Ayn Rand regards Romanticism as “the greatest achievement in art history,” a category of art premised on the implicit but fundamental idea that man possesses free will. Naturalism, by contrast, views man as determined by forces outside of his control.
In this book, Rand discusses literary exemplars of both categories — including Hugo, Dostoevsky, and Rostand as Romanticists and Balzac and Tolstoy as Naturalists — probing their literary methods, assessing the value of their works and explaining Romanticism’s downfall.

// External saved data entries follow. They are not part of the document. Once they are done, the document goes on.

Q: What does HLE16 give for cubic HfAuGa in F-43m, no. 216?
A: The birefringence (extraordinary less ordinary index) is 0.000.

Task: estimate the DFT (PBEsol) result for LiLuPdSi in F-43m.
Answer: birefringence (extraordinary less ordinary index) 0.000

SevenNet-l3i5 (machine-learned potential) gives Ga1 La1 Pd2 (space group R-3m) an average volume per atom of 21 Å^3/atom.

DFT-PBEsol predicts that Al2 Rh1 Ru2 Ti1 (space group P4mm) has an average volume per atom of 14 Å^3/atom.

Simulation summary

r2SCAN+rVV10 run on orthorhombic Ir4MnV3 (Cmmm), substitutional silver on the iridium site (site 2 of 2), 1 out of 16 (remark: doubtful: it includes the strain energy of another functional's geometry) finished: substitution energy = 2.63 eV
PBEsol+DMFT run on tetragonal In2FeSe4 (I-4), substitutional bismuth on the iron site, 1 out of 5 finished: largest lasting moment of a d shell in the paramagnet = 3.819 μB, largest instantaneous moment of a d shell = 3.854 μB
r2SCAN+D3(BJ)-ATM+SOC run on ScGa2N3 (Cmc21), (110) surface, 9.7 Å film finished: ionization energy = 4.98 eV
r2SCAN+D4 run on cubic CdSrCs2Cl6 (Fm-3m), neutral cesium vacancy, 30 atoms/cell finished: net spin moment of the cell = 1 μB, largest spin moment on one atom = 0.075 μB
DFT (r2SCAN) run on MnPdTe (R3m), Fe substituting for Mn, 1 in 8 finished: density of states within about 0.4 eV of the Fermi level = 0.165 states/eV per atom, spin polarisation near the Fermi level = 55.32 %, net spin moment of the cell = 1.213 μB, largest spin moment on one atom = 4.296 μB
r2SCAN+rVV10 run on hexagonal CoFrF3 (P6_3/mmc), neutral francium vacancy, 30 atoms/cell (remark: doubtful: the cells may be in different spin or electronic states, so their differences needn't come from the stated change) finished: computed widest gap near the Fermi level = 1.197 eV
DFT-PBEsol run on Ta2NbW3 (Cmmm), (010) surface, 13.6 Å film finished: surface energy = 3.07 J/m2
hybrid DFT (HSE06) run on cubic Al2La6NO (Fm-3m), substitutional iron on the aluminum site, 1 out of 8 finished: largest spin moment on one atom = 3.666 μB
DD-RSH-CAM run on monoclinic ZrS3 (P2_1/m), substitutional yttrium on the zirconium site, 1 out of 8 finished: computed widest gap near the Fermi level = 1.648 eV, net spin moment of the cell = 1 μB, largest spin moment on one atom = 0.080 μB; vs expt.: undoped ZrS3 (monoclinic, P21/m): optical gap = 2.17 eV (single crystal, optical transmission)
DFT (r2SCAN) run on trigonal Zn3Co2Hf3 (P31m), substitutional nickel on the cobalt site, 1 out of 6 finished: substitution energy = -0.39 eV
DFT (r2SCAN) run on monoclinic ordered In0.25Al0.75As0.75Sb0.25 (Cm), (010) face, 4.2-Å-thick slab finished: electron affinity = 3.61 eV
DFT (r2SCAN) run on Ni5Rh4, (100) slab, ~8 Å thick ({110} of the parent cubic lattice), outermost Ni replaced by Pt finished: computed band gap = 0.00 eV
r2SCAN+SOC run on RhInBi (F-43m), (110) surface, 20.5 Å film finished: surface energy = 0.75 J/m2
hybrid DFT (HSE06) run on monoclinic NaSeAsS (Cc), substitutional magnesium on the sodium site, 1 out of 8 finished: computed gap between filled and empty levels = 0.000 eV
hybrid DFT (HSE06) run on B19 RhMo, (100) face, 11.0-Å-thick slab (remark: doubtful: it includes the strain energy of another functional's geometry) finished: surface energy = 2.58 J/m2
hybrid DFT (HSE06) run on perovskite ZnGeO3 (Pnma) finished: computed widest gap near the Fermi level = 3.970 eV, computed gap between filled and empty levels = 3.970 eV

an O vacancy with added H near the interface of amorphous SiO2 on amorphous InGaZnO4 (model 2), 1.7 Å into the amorphous SiO2 from interface 1
functional: HSE06 hybrid DFT
remark: one site in one model; shallow levels aren't counted; the passivant doesn't stay bonded at the defect; includes a wider rearrangement of the stack; its depth differs with its charge
stable charge with the Fermi level at the VBM of amorphous InGaZnO4: 3 e
stable charge with the Fermi level at the CBM of amorphous InGaZnO4: -1 e

O vacancy with 2 added H atoms near the amorphous Al2O3/amorphous InGaZnO4 interface, 1.5 Å into the amorphous InGaZnO4 from interface 1
functional: HSE06 hybrid DFT
remark: one site in one model; shallow levels aren't counted; the passivant doesn't stay bonded at the defect; includes a wider rearrangement of the stack
stable charge with the Fermi level at the VBM of amorphous InGaZnO4: 4 e
stable charge with the Fermi level at the CBM of amorphous InGaZnO4: 2 e

interstitial O near the a-HfO2/a-InGaZnO4 interface, 0.5 Å into the amorphous HfO2 from interface 1, bonded to 1 O + 1 Zn at charge +2, bonded to 1 Hf + 1 In + 1 Zn at charge -2
functional: r2SCAN meta-GGA
remark: one site in one model; shallow levels aren't counted; includes a wider rearrangement of the stack; the defect moves or rebonds away from this site; its depth differs with its charge
stable charge with the Fermi level at the VBM of amorphous InGaZnO4: 1 e
stable charge with the Fermi level at the CBM of amorphous InGaZnO4: -2 e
Within PBEsol on HSE06 geometries, a vacancy on the Ga sublattice in gallium(III) nitride (charge 0, spin 3/2, about C3v symmetry, nucleus: Ga with 4 N at 1.91 to 1.97 Å, 1.91 Å from the atom with the most spin, mean of 3 alike) is found to have a ⁶⁹Ga quadrupolar coupling constant CQ of 10.8 MHz and an integrated spin magnetization in the atom's Voronoi volume of 0.000 electrons.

Calculated properties

DFT-r2SCAN run on TiMo (C2/m) finished: Ti-site bond length averaged over the 14 nearest neighbours = 2.934 Å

Simulation summary

1. Si(100)-(2×1), with one OH and one H on each dimer, and every OH on the same side of the row, O atom (in Cl2MoO2; bonded to Mo, and to Si of the surface) of reacted MoO2Cl2 (inserted into a surface Si-Si bond), coverage 0.85 per nm²: r2SCAN+rVV10 (remark: other products may be lower) d(O–Mo) 1.85 angstrom, distance from adsorbate O to the bonded surface Si atom 1.67 angstrom, vertical distance above the highest heavy atom of the adsorbate-free surface -0.4 angstrom
2. densified vitreous SiO2, one CO molecule: transition-state theory on PBE0-D3(BJ) on r2SCAN+rVV10 geometries (remark: not checked against measurements; the glass is a bond-switching model; uncertain by an order of magnitude or more; a real film may be far more permeable) log10 P (P in mol m⁻¹ s⁻¹ Pa⁻¹, dilute gas, 25 °C, median of 5 cells) -49.6, log10 P (P in mol m⁻¹ s⁻¹ Pa⁻¹, dilute gas, 200 °C, median of 5 cells) -37.2, log10 P (P in mol m⁻¹ s⁻¹ Pa⁻¹, dilute gas, 400 °C, median of 5 cells) -30.8, log10 P (P in mol m⁻¹ s⁻¹ Pa⁻¹, dilute gas, 900 °C, median of 5 cells) -24.3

Simulation summary

Task: estimate the r²SCAN result for AgNiF4 (space group P21/c).
Answer: energy of formation -1.79 eV per atom

Task: estimate the r²SCAN result for Sr$_2$AlRuO$_6$ (space group Fm$\bar{3}$m, no. 225).
Answer: energy of formation -2.62 eV per atom

Experimentally, PbWO4 (I41/a) has a formation enthalpy of -1122 kJ/mol (298 K).
Task: estimate the HSE result for scheelite-type PbWO$_4$.
Answer: energy of formation -1.89 eV per atom

Q: What does r²SCAN give for Ti$_3$Co$_2$H$_2$ (space group I4/mmm, no. 139)?
A: The energy of formation is -0.43 eV per atom.

Q: What does GGA-PBE give for CeRe2CuSi2 (space group Cmcm)?
A: The energy of formation is -0.52 eV per atom.

Task: estimate the r²SCAN result for Cs$_5$PtAu$_3$ (space group Cmcm, no. 63).
Answer: energy of formation -0.23 eV per atom

Q: What does r2SCAN+rVV10 give for Mn$_2$ReO$_6$ (space group P4$_2$/mnm, no. 136)?
A: The energy of formation is -1.96 eV per atom.

Q: What does r²SCAN give for CsIrO$_4$ (space group C2/c, no. 15)?
A: The energy of formation is -1.00 eV per atom.

Task: estimate the r2SCAN+rVV10 result for LiH$_6$AsO$_6$ (space group P3, no. 143).
Answer: energy of formation -1.30 eV per atom

Task: estimate the r²SCAN result for CsKTe (space group Pnma, no. 62).
Answer: energy of formation -1.26 eV per atom

Q: What does r²SCAN give for FeCoP2 (space group P21/c)?
A: The energy of formation is -0.47 eV per atom.

Q: What does r²SCAN give for BaGe$_2$ (space group Cmcm, no. 63)?
A: The energy of formation is -0.34 eV per atom.

Q: What does r²SCAN give for Zr$_3$NiPd$_2$ (space group Cmcm, no. 63)?
A: The energy of formation is -0.60 eV per atom.

Task: estimate the r²SCAN result for W$_8$Os$_2$C$_7$ (space group R$\bar{3}$m, no. 166).
Answer: energy of formation -0.07 eV per atom

Q: What does r²SCAN give for VNi$_3$Al$_2$ (space group P$\bar{3}$m1, no. 164)?
A: The energy of formation is -0.49 eV per atom.

Q: What does r²SCAN give for La$_2$MgPd$_2$ (space group P4/mbm, no. 127)?
A: The energy of formation is -0.74 eV per atom.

We ran optB88-vdW on Y-site Ag in scheelite-type YVO$_{4}$ (1 in 4) and found that its total spin moment per cell is 2 μB and its largest local spin magnetic moment μ$_{spin}$ is 0.586 μB. When neutral antisite Se on the Pt sublattice in TaPtSe$_{2}$Te$_{2}$ [#164] (24-atom cell, from the pure elements) is calculated with optB88-vdW (remark: doubtful: it includes the strain energy of another functional's geometry), the E$_{form}$ is 1.59 eV. We ran HSEsol on the (100) face of Sc$_{2}$GeTe$_{4}$ [#119] (5.8 Å film) and found that its calculated electronic band gap is 1.41 eV. When FeTa$_{2}$S$_{6}$ [#8] is calculated with r2SCAN+D3(BJ), the modulus of rigidity (Hill average) is 30.03 GPa, the E$_{VRH}$ is 75.68 GPa and the ν$_{H}$ is 0.260. When ScHfTaO$_{6}$ [#102] is calculated with HSE06 hybrid DFT, the ΔE$_{f}$ is -3.42 eV atom⁻¹. We ran r2SCAN meta-GGA on Ti$_{2}$TaSiGe$_{5}$ [#5] and found that its ΔE$_{f}$ is -0.36 eV atom⁻¹. We ran r2SCAN meta-GGA on Mo substituting for V in B-V2O5 [C2/c] (1 in 12) and found that its a is 11.93 Å, its b-axis length is 4.674 Å, its lattice constant c is 5.340 Å, its average distance from the impurity site to the 3 nearest atoms is 1.780 Å and its ΔV/V (per-atom volumes) is 1.169 %. We ran DFT (PBEsol) on Pb$_{2}$Si$_{4}$CGe$_{5}$ [#146] and found that its ΔE$_{f}$ is 0.29 eV atom⁻¹. When the (11$\bar{2}$0) face of PbSnPo$_{2}$ [#166] (9.2 Å film) is calculated with r2SCAN+SOC (remark: doubtful: it includes the strain energy of another functional's geometry), the specific surface energy is 0.19 J/m2. When a neutral Li vacancy (next to 5 Li, 4 N and 1 V) in α-Li$_{7}$VN$_{4}$ (48-atom cell, from the pure elements) is calculated with HSE06 hybrid DFT (remark: doubtful: it includes the strain energy of another functional's geometry), the E$_{form}$ is 3.06 eV. We ran DFT (PBEsol) on Si-site Ge in Ni$_{7}$Si [#225] (1 in 4) and found that its a is 6.940 Å, its average distance from the impurity site to the 12 nearest atoms is 2.483 Å and its ΔV/V (per-atom volumes) is 0.725 %. When the (010) surface of MgInBr3 [Pnma] (5.9 Å film) is calculated with r2SCAN meta-GGA, the calculated electronic band gap is 3.73 eV.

Computed values

Formula; Space group; Case; Method; Remark; Result; experimental value
CNH6F; R3m; -; r2SCAN; doubtful; harmonic mean of the directional hole effective masses 3.714 m0; -
CsCoS2; Immm; -2.25% biaxial strain in the (100) plane; r2SCAN; -; "maximum first-shell bond length around cobalt 2.219 angstrom; strain perpendicular to the (100) plane 1.142 %"; -
Zr4SnC2Sb; P-6m2; -; MS-B86bl; -; volume 18 A^3/atom; -
lithium hexafluorohafnate (Li2HfF6); P-31m; at 3 GPa; rev-vdW-DF2; -; volume 11 A^3/atom; Li2HfF6 (P-31m) at ambient pressure: volume = 11.06 Å³/atom (293 K, diffraction)
ordered Mg0.25Cd0.75S0.625Se0.375; P3m1; on the lattice of Mg2Zn6S5Se3; rMS-RPBEl; -; calculated band gap 1.5 eV; -
Al2SiSe; R-3m; -; HSE06; -; "density of states within about 0.2 eV of the Fermi energy 0.254 states/eV per atom; avg. Fermi velocity vF 10.35 10⁵ m/s; Hill shear modulus 36.87 GPa; Hill-averaged Young's modulus 96.54 GPa; elastic stiffness coefficient c11 123.6 GPa; elastic stiffness coefficient c12 70.44 GPa"; -
Ni4Sn3Sb; Cm; -; PBEsol; -; "a-axis length 7.835 angstrom; cell parameter along the b axis 10.03 angstrom; lattice constant c 3.930 angstrom; ρ 8.842 g/cm^3; average nearest-neighbour interatomic distance 2.540 angstrom; conventional-cell β 119.9 deg"; -
Lu3PtAu2; P4/mmm; -; WC; -; density of states within about 0.2 eV of the Fermi energy 0.540 states/eV per atom; -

NaLaI4 in Pmc2_1 by LDA => volume 36.7 Å³/atom
Ba2ScNbO6 in P4/mmm, uniaxial strain ε = +1% along [110] by SevenNet-0 (machine-learned potential) => volume 14.6 Å³/atom
TaCrTiC in P-3m1, 15 GPa by PBEsol => volume 12.2 Å³/atom
Cu2ScN2I in I-4m2 by SevenNet-l3i5 (machine-learned potential) => volume 14.6 Å³/atom
24R-silicon carbide in R3m by LDA => volume 10.2 Å³/atom [experiment: volume = 10.37 Å³/atom (24-layer polytype, diffraction)]
ordered Cd0.5Hg0.5S in P3m1, uniaxial strain ε = -1% along [0001] by Stillinger-Weber (force field) => volume 24.9 Å³/atom
VPtSe4 in P2/m, 1 GPa by PBE+D3(BJ) => volume 19.7 Å³/atom
ordered GeS1.5Te0.5 in Ima2 by PBE => volume 21.8 Å³/atom
PbCdSeTe in R3m, 1.5 GPa by PBEsol => volume 26.7 Å³/atom
ordered GaP0.6As0.4 in R3m by PET-OMat-S (machine-learned potential) => volume 22.0 Å³/atom
PbGeSSe in Pm by LDA => volume 24.3 Å³/atom
LaMnFeGe2 in I-4m2 by PBE (remark: doubtful) => volume 18.1 Å³/atom
Hg5S2Se2Te in I-4m2 by r2SCAN => volume 29.3 Å³/atom
Cd2AsI in P-6m2 by PET-OMat-S (machine-learned potential) => volume 28.3 Å³/atom
Ga3AlN2P2 in Cmm2 by PBEsol => volume 15.2 Å³/atom
niobium nitride (NbN) in P6_3mc by PBE => volume 13.2 Å³/atom [experiment: NbN (Fm-3m): volume = 10.57 Å³/atom (diffraction)]
WC-type molybdenum phosphide, uniaxial strain ε = +0.8% along [0001] by PBE => volume 14.6 Å³/atom [experiment: unstrained MoP (P-6m2): volume = 14.35 Å³/atom (diffraction)]
RhMn3O6 in P2_1/c by PBE+U => volume 10.8 Å³/atom
Ga3As2Sb in P3m1, +1% isotropic strain within the (0001) plane by PBE => volume 26.2 Å³/atom
In2GaAs2Sb in Cm, +1.6% isotropic strain within the (100) plane by PBEsol => volume 28.9 Å³/atom
ZrSi5N8 in Pm by PBE => volume 11.7 Å³/atom
V4AlN3 in P6_3/mmc by PET-OMat-S (machine-learned potential) => volume 10.3 Å³/atom
PbSiCSn in P3m1 by PBEsol => volume 22.8 Å³/atom
ZrSiS in P4/nmm, +1% biaxial strain in the (001) plane by LDA => volume 16.4 Å³/atom [experiment: unstrained ZrSiS (P4/nmm): volume = 16.95 Å³/atom (diffraction)]
ordered CdSe0.5Te0.5 in P3m1, +1.6% isotropic strain within the (0001) plane by PBE+D3 => volume 32.7 Å³/atom
W4GaS8 in F-43m by PBE => volume 18.2 Å³/atom
NbZrCrN3 in I4mm by PBE => volume 10.9 Å³/atom
α-quartz SiO2 in P3221 by PW91 => volume 13.4 Å³/atom [experiment: volume = 12.56 Å³/atom (diffraction)]
ordered CdSe0.25Te0.75 in R3m, 4 GPa by PET-OMat-S+D3(BJ) (machine-learned potential) => volume 30.6 Å³/atom
CuIn in P4/mmm, optimized from a Cmmm geometry by PBEsol => volume 16.7 Å³/atom
AuCuSn8 in C222 by AM05 => volume 24.0 Å³/atom
PtAu4 in Immm by EAM (force field) => volume 16.6 Å³/atom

Computed values

[DFT-PBEsol] ordered Sc0.5In0.5N (R-3m), Ge substituting for N, biaxially strained by +1.2% in the (0001) plane ({111} in cubic notation), substituted fraction 1/14 (remark: doubtful: the moment doesn't fit the electron count, so bands are partly filled on this k-mesh): total magnetization of the cell = 0.868 μB, maximum site-projected spin moment = 0.189 μB
[rSCAN] K2CaC2O6 (R-3m), Al substituting for C, 25% Al (remark: doubtful: the moment doesn't fit the electron count, so bands are partly filled on this k-mesh): total magnetization of the cell = 0.875 μB, maximum site-projected spin moment = 0.271 μB
[DFT-PBEsol] Mg2SnSiN4 (I-4), neutral N vacancy, supercell of 32 atoms (remark: doubtful: the moment doesn't fit the electron count, so bands are partly filled on this k-mesh): total magnetization of the cell = 0.857 μB, maximum site-projected spin moment = 0.115 μB
[PBE+D3(BJ)] Al4TeSe2S (P3m1), Zn substituting for Al (site 4 of 4), +0.75% biaxial strain in the (0001) plane (indexed on the ordered cell), 1 in 16 (remark: doubtful: the moment doesn't fit the electron count, so bands are partly filled on this k-mesh): total magnetization of the cell = 0.585 μB, maximum site-projected spin moment = 0.029 μB
[DFT (r2SCAN)] calcite-type GaBO3 (R-3c), N substituting for O, 16.7% N: total magnetization of the cell = 1 μB, maximum site-projected spin moment = 0.610 μB
[RPBE] ordered Ga0.25Al0.75N (P3m1), C substituting for N (site 4 of 4), 25% C-doped, under +3% (0001) epitaxial strain (remark: doubtful): total magnetization of the cell = 0.234 μB, maximum site-projected spin moment = 0.134 μB
[DFT-PBE] GeSi5C6 (P3m1), neutral Cu in an interstitial position, supercell of 48 atoms (remark: doubtful): total magnetization of the cell = 0.449 μB, maximum site-projected spin moment = 0.020 μB
[DFT (r2SCAN)] InAl3N4 (P3m1), neutral Al vacancy (site 2 of 3), 32-atom cell: total magnetization of the cell = 3 μB, maximum site-projected spin moment = 0.535 μB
{"formula": "cubic Au5Ca", "sg": "F-43m, No. 216", "case": "-3% biaxial strain parallel to (111)", "xc": "RPBE", "average DOS within approximately ±0.2 eV of the Fermi level [states/eV per atom]": 0.340}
crystal & symmetry & system & method & remark & result & experiment \\
\hline
AgCuAl2Te4 & I-42m & - & DFT-PBEsol & doubtful & relative permittivity ε_r (electronic contribution, averaged over directions) 9.939; n_avg (long-wavelength limit, mean over directions) 3.153 & - \\
Mg3MnFe2Pt6 & Cmmm, orthorhombic & - & MACE-MPA-0 (machine-learned potential) & not the ground state & cell volume per atom 15 Å3/atom & - \\
titanium trialuminide & Pm-3m, cubic & in the TiRu3 lattice & HISS+SOC & - & computed bandgap energy 0.0 eV & unstrained TiAl3 (phase not stated): band gap = 0 eV (metallic, no gap) \\
EuMn2As2 & P-3m1, trigonal & - & DFT-PBEsol & not the ground state & lowest zone-centre optic mode frequency (negative when imaginary) 111.8 cm⁻¹ & - \\
Ba2O8IBr3 & C2, monoclinic & - & DFT-PBEsol & - & cell volume per atom 19 Å3/atom & - \\
LuScS2BrCl & Pmm2, orthorhombic & - & rVV10 & - & computed smallest direct gap 2.115 eV & - \\
double perovskite Sr2AlTaO6 & Fm-3m & +3% biaxial strain in the (110) plane & optB88-vdW & - & computed bandgap energy 3.4 eV & - \\
InGe2Sb & I-42d, tetragonal & - & DFT-r2SCAN & - & cell volume per atom 29 Å3/atom & - \\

DFT results

| formula | symmetry | functional | remark | energy of mixing from NbS2 and WS2 in the P-3m1 structure [meV/atom] |
|---|---|---|---|---|
| monoclinic NbWS4 | P2/m | optB88-vdW | doubtful: it includes the strain energy of another functional's geometry | -0.378 |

Simulation summary

1. adsorbate-free Ru (0001) facet, surface Ru atom (bonded to H and 9 Ru, and to Ge of the adsorbate; 0.1 Å above the adsorbate-free surface's top heavy atom; one of 3 alike) beside reacted GeH4 (split into GeH (on Ru) and 3 × H (on Ru)), surface coverage 0.99 nm⁻²: r²SCAN ΔSCF on r²SCAN+rVV10 geometries (remark: its lab check passed, but had no case like this; other products may be lower) core-level Ru 3d5/2 binding energy (from the Fermi level, calibrated to one measured line) 279.66 eV, core-level Ru 3d5/2 binding-energy shift (relative to the substrate's own line) -0.33 eV, initial-state part of the Ru 3d5/2 shift (relative to the substrate's own line) -0.32 eV, final-state (screening) part of the Ru 3d5/2 shift (relative to the substrate's own line) -0.01 eV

We ran r²SCAN+rVV10 on a Hf atom (in Cl3Hf; bonded to 3 Cl, and to 3 O of the surface) of the adsorbed product of the step O-H* + HfCl4 → O-HfCl3* + HCl on Si(111), with one OH on each top Si atom (coverage 0.87 per nm²) (remark: an idealized termination; the product may have lower forms) and found that its shortest Hf-Cl bond distance is 2.33 Å, its Hf-Cl bond length (max) is 2.49 Å, its distance from Hf to the nearest surface O atom is 1.96 Å, its longest adsorbate–surface Hf–O bond is 2.33 Å and its vertical offset Δz from the highest non-H atom of the pre-adsorption surface is 1.2 Å. When a Hf atom (in Cl3Hf; bonded to 3 Cl, and to 3 O of the surface) of the adsorbed product of the step O-H* + HfCl4 → O-HfCl3* + HCl on (0001) face of GaN with three quarters of its outermost gallium atoms bound to OH and the remainder to H$_2$O (areal coverage of 0.95 per square nanometer) is calculated with r²SCAN+rVV10 (remark: the slab has an unscreened polarization field; the surface is metastable, as it has a lower form; the product may have lower forms), the shortest Hf-Cl bond distance is 2.34 Å, the Hf-Cl bond length (max) is 2.42 Å, the distance from Hf to the nearest surface O atom is 2.13 Å, the longest adsorbate–surface Hf–O bond is 2.21 Å and the vertical offset Δz from the highest non-H atom of the pre-adsorption surface is 1.4 Å.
Computed values

AlGa₂As₃ [Imm2, orthorhombic], carriers: electrons by HSE06 with spin-orbit coupling where it matters, over all directions -> effective mass of electrons 0.09 m_e
Ge₆AsTe₆Br₃ [R3m, rhombohedral], carriers: electrons by HSE06 with spin-orbit coupling where it matters, over all directions -> effective mass of electrons 0.56 m_e
ordered ZnSe₀.₈₇₅S₀.₁₂₅ [F4̄3m, cubic], carriers: both by HSE06 with spin-orbit coupling where it matters, over all directions -> effective mass of electrons 0.15 m_e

Rand also decries what she calls “bootleg romanticism,” exemplified by “tongue-in-cheek” thrillers that mock the quest for values while smuggling in Romantic elements to cash in on their appeal.
Rand intended this book as a literal manifesto that could ignite a renaissance of Romantic art. “If there is to be [a Romantic movement] in art of the future,” she wrote, “this book will have helped it to come into being.”
Ayn Rand presents her esthetic theory with illustrations from works through the ages, both great and pedestrian, drawing examples from every major form of art.
Here is a chance to see a great artist comment on works of literature (by Hugo, Tolstoy, Schiller, Dumas, Rostand, Scott, Rolland, Hawthorne, Sienkiewicz, Lewis, Dreiser, Wolfe, O’Neill, Chayefsky) — and popular fiction (by Edgar Allan Poe, H. G. Wells, Jules Verne, Edna Ferber, John O’Hara, Ian Fleming, Mickey Spillane, Ira Levin) — and painting (by Vermeer, Dali, Goya) — and dance (ballet, tap, modern) — and music (symphonic, popular, opera, operetta).
Rand also includes examples from television (Rod Serling’s The Twilight Zone, The Avengers), motion pictures (Fritz Lang’s Siegfried, Alfred Hitchcock, the James Bond films), and performance (Sean Connery, Fred Astaire).
As a champion of Romantic art, Ayn Rand regarded much of so-called modern art as a nihilistic attack on art’s crucial role in the life of a conceptual being. “To reduce man’s consciousness to the level of sensations, with no capacity to integrate them, is the intention behind the reducing of language to grunts, of literature to ‘moods,’ of painting to smears, of sculpture to slabs, of music to noise,” Rand writes.
In many of the book’s essays, Rand explains the philosophical source of art’s widespread disintegration in the twentieth century and argues that modern “art” is not a category of art. “‘Something in a frame hung on a wall’ is not a definition of painting,” she observes wryly.
To properly define art, one must understand the nature of a work of art and its function in man’s life, which is what Rand sets out to do in developing her new theory of esthetics.